Infantino began his tenure with a friendly football match for staff and famous faces such as former stars Luis Figo and Andriy Shevchenko at FIFA headquarters but immediately faces a potential challenge this week in the shape of a report into alleged corruption in Germany's successful bid for the 2006 World Cup.

"I have complete confidence in Wolfgang Niersbach and the DFB," he said. "They have tackled the issue seriously."

Niersbach resigned as DFB president on November 9 last over the affair but has so far retained his position as an executive with FIFA and with European governing body UEFA.

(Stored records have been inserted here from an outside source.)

Machine-learning estimates for materials that may not exist (not calculations):

Q: What does ML-DFT (r2SCAN) give for the (11-1) surface of Y16PdBi15O48 (P-1, #2)?
A: The surface energy is 0.8 J/m2.

Task: estimate the ML model of a dielectric-dependent hybrid + SOC result for the Ba0.5Sr0.5Hf0.25Sn0.75O3/Sr0.5Pb0.5TiO3 interface (substrate: KTaO3(001)) (remark: this method failed a lab check).
Answer: conduction band offset of Sr0.5Pb0.5TiO3 with respect to Ba0.5Sr0.5Hf0.25Sn0.75O3 -1.1 eV

Q: What does ML-r²SCAN+rVV10 give for MgBa2TeSe2 (Cmc21, #36)?
A: The ΔE_f is -1.9 eV/atom.

Q: What does ML-r²SCAN+rVV10, with HSE06's ε∞ give for Mn3Ga6GeS14 (C2/m)?
A: The static k value is 11.

Q: What does ML-DFT (r2SCAN) give for Ti6FeW5 (Cmmm, #65)?
A: The ΔE_f is 0.0 eV/atom.

Q: What does ML-DFT (r2SCAN) give for a pair of Au_La and La_Au antisite defects in La12Co6Au (Im-3, #204) (charge: 0)?
A: The site-exchange energy for two neighboring atoms is 1.6 eV.

Q: What does ML-r²SCAN+U give for the (0001) surface of Sc3CrO6 (P-31c)?
A: The VBM depth below vacuum is 5.4 eV.

Task: estimate the ML-DFT (r2SCAN) result for a pair of Cu_P and P_Cu antisite defects in CuP2O6 (copper(II) metaphosphate) (C2/m, #12) (charge: 0).
Answer: site-exchange energy for two neighboring atoms 4.0 eV

Q: What does ML-r²SCAN+rVV10 with HSE06 band edges give for xenotime TbPO4 (100) contacted by orthorhombic NbB (010) (remark: this method failed a lab check; 4f levels left out)?
A: The electron barrier height is 2.7 eV.

Q: What does ML-r²SCAN+rVV10 give for POCl2 (P-1, #2)?
A: The CBM effective mass is 2.4 m_0.

Q: What does ML-DFT (r2SCAN) give for non-crystalline Si0.83Sr0.17O0.48N0.9 (remark: a learned potential made the glass)?
A: The dielectric constant κ (static) is 9.

Task: estimate the ML-DFT (r2SCAN) result for a neutral Zn vacancy in Ti3NbZn8 (P3m1) (Zn-rich).
Answer: ΔE_f 1.7 eV

Q: What does ML-hybrid DFT (HSE06) give for GdBi2O4At (Pc, #7)?
A: The optical permittivity ε_opt is 6.2.

Q: What does ML-r²SCAN+rVV10 give for K3Rb2GeAs3 (Cmce, #64)?
A: The CBM effective mass is 0.5 m_0.

Task: estimate the ML-r²SCAN, from the Fermi surface result for CsRbCd5TlAs2 (C2/m, #12).
Answer: mean free-carrier plasma frequency ω_pl 2.5 eV

Q: What does ML-r²SCAN+rVV10 with HSE06 band edges give for Cmcm La3TaO7(001) on I41/amd LuPO4(100)?
A: The valence band offset of La3TaO7 with respect to LuPO4 is 1.4 eV.

Task: estimate the ML-DFT (PBEsol) result for NbCoGe (P63/mmc, #194).
Answer: electrical resistivity at 300 K 48 μΩ-cm

Task: estimate the ML-DFT (r2SCAN) result for non-crystalline Se31S24Ge23Te22 (remark: a learned potential made the glass).
Answer: dielectric constant κ (static) 10

Q: What does ML-r²SCAN+rVV10 with HSE06 band edges give for Te(i) in CeIn3Te6 (Cm, #8) (at the chemical potential limit most favorable to the defect) (remark: further charges may be stable)?
A: The formation energy with the Fermi level at midgap is 0.9 eV.

Task: estimate the ML-DFT (r2SCAN) result for Mn(BCl4)2 (P-4n2, #118).
Answer: hole effective mass m_h* 15 m_0

Task: estimate the ML-hybrid DFT (HSE06) result for the (110) surface of AgBS2 (I-42d) (from the bulk band edges).
Answer: VBM depth below vacuum 6.2 eV

Q: What does ML-DFT (r2SCAN) give for MgRu2Co3 (P-62m, #189)?
A: The estimated E_g is 0.0 eV.

Q: What does ML-r²SCAN+rVV10 give for V2SiSe5 (P-4m2, #115)?
A: The shear modulus μ is 25 GPa.

Task: estimate the ML-HSE06 + SOC result for GaAs0.8125P0.1875/Zn0.4375Cd0.5625S on GaAs(001) (remark: this method failed a lab check).
Answer: conduction band offset of Zn0.4375Cd0.5625S with respect to GaAs0.8125P0.1875 -0.4 eV

Task: estimate the ML-DFT (r2SCAN) result for Sr9Li6Fe6Ge11 (Cmcm, #63).
Answer: bulk elastic modulus 46 GPa

Task: estimate the ML-DFT (r2SCAN) result for MgZrTi (Cmcm, #63).
Answer: estimated E_g 0.0 eV

Task: estimate the ML-r²SCAN with HSE06 band edges result for VRh3 deposited on Ga2AsP (001) (remark: this method failed a lab check).
Answer: electron barrier height 1.1 eV

Task: estimate the ML-DFT (r2SCAN) result for IrAsTe (P21/c, #14).
Answer: hole effective mass m_h* 0.3 m_0

Task: estimate the ML-DFT (r2SCAN) result for Ti2ReAl3 (P63/mmc).
Answer: shear modulus μ 96 GPa

Q: What does ML-r²SCAN+U give for BiCu2O4 (C2/c, #15)?
A: The CBM effective mass is 1.8 m_0.

Q: What does an ML model of the study of a defect (r²SCAN+rVV10, against HSE06's band edges, with one trapped carrier's self-interaction removed) give for Ne(i) in AgMg2GaTe4 (I-42m, #121) (remark: further charges may be stable)?
A: The defect formation energy at mid-gap under the most favorable growth conditions is 1.4 eV.

Task: estimate the ML-r²SCAN+rVV10 result for In (101) deposited on TiSi2 (001) (C49 type) (remark: this method failed a lab check).
Answer: reversible work per unit area to separate the interface into two free surfaces 1.5 J/m2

"Before you speculate about anything, we have to see what comes out on Friday," Infantino said when asked if Niersbach could continue to stay in place with FIFA.

"My way of doing things is to talk not before but afterwards."

German football was rocked by allegations of vote-buying surrounding the country's successful bid to host the 2006 World Cup and the DFB appointed law firm Freshfields Bruckhaus Deringer to investigate the matter.

As part of its investigation into an alleged slush fund Freshfields is looking into a payment of €6.7 million euros from German organizers to FIFA in 2005 which was declared as money for a World Cup cultural event which never took place.

The money was instead, via FIFA, for former Adidas chief executive Robert Louis-Dreyfus who had forwarded the sum on behalf of the World Cup organizing committee to FIFA several years earlier.